[pcre-dev] Another release candidate

Top Page
Delete this message
Author: Philip Hazel
Date:  
To: pcre-dev
CC: Tavis Ormandy
Subject: [pcre-dev] Another release candidate
ftp://ftp.csx.cam.ac.uk/pub/software/programming/pcre/Testing/pcre-7.3-RC8.tar.gz
ftp://ftp.csx.cam.ac.uk/pub/software/programming/pcre/Testing/pcre-7.3-RC8.tar.bz2
ftp://ftp.csx.cam.ac.uk/pub/software/programming/pcre/Testing/pcre-7.3-RC8.zip

I have fixed the bugs that Tavis reported.
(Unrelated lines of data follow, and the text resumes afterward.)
Hf1 S1 Se1 (P3m1, No. 156), two-dimensional (2D) nanosheet, number of layers: 2 / r2SCAN meta-GGA (remark: doubtful) / ionization potential 5.96 eV
Co3 Pt1 Rh2 (P1, No. 1) / r2SCAN+rVV10 / net moment 1.40 μB per atom
As2 Ca1 Co1 Ni1(100) surface (I-4m2, No. 119), 4.0 Å thick / DFT (PBEsol) / mean distance to the nearest neighbour 2.328 Å / distance between the film's outermost nuclei 3.088 Å / shortest distance between two atoms 2.222 Å
As1 Ga2 In1 P2(010) surface (Imm2, No. 44), 6.0 Å thick / DFT (PBE) / work function 5.09 eV
Cl6 Cr1 V1, two-dimensional (2D) nanosheet / RPBE / net moment 0.62 μB per atom
Ba2 I2 O1 (Ibam, No. 72) / PBE+D3 (remark: doubtful: it includes the strain energy of another functional's geometry) / energy of formation -2.42 eV per atom
PtCu5 (P-3m1) / MEAM (force field) / volume 12.6 Å³ per atom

I have also done two things
to try to make Sheri happy:

(1) When CRLF is a valid line ending, if a pattern contains an explicit
match for \r or \n (either as escapes, or as literals, or indirectly via
things like [^b]) then the infamous "change 46" does not happen. That
is, after a failed match at a CRLF point, the match point advances by
only one character not two. If there are no explicit \r or \n
references, the advance is by 2. This means that now, with ANYCRLF set:

   \nA       matches \r\nA
   [\r\n]A   matches \r\nA
   (\r|\n)A  matches \r\nA 


but

   .+A       does not match \r\nA 


I have updated the documentation, and noted that nevertheless there may
still be anomalies.

(2) I have added recognition of (*CR), (*LF), (*CRLF), (*ANYCRLF), and
(*ANY), at the start of pattern only, to override the line ending
convention. These strings *must* be at the start of the pattern, and in
upper case. I've taken the syntax from Perl's new controls like
(*PRUNE).

Sheri: I thought about allowing (?#...) comments before but decided
against it for two reasons: (1) more work, (2) since (*CR) etc are not
really part of the pattern, I don't think they should be allowed within
it.

Philip

--
Philip Hazel, University of Cambridge Computing Service.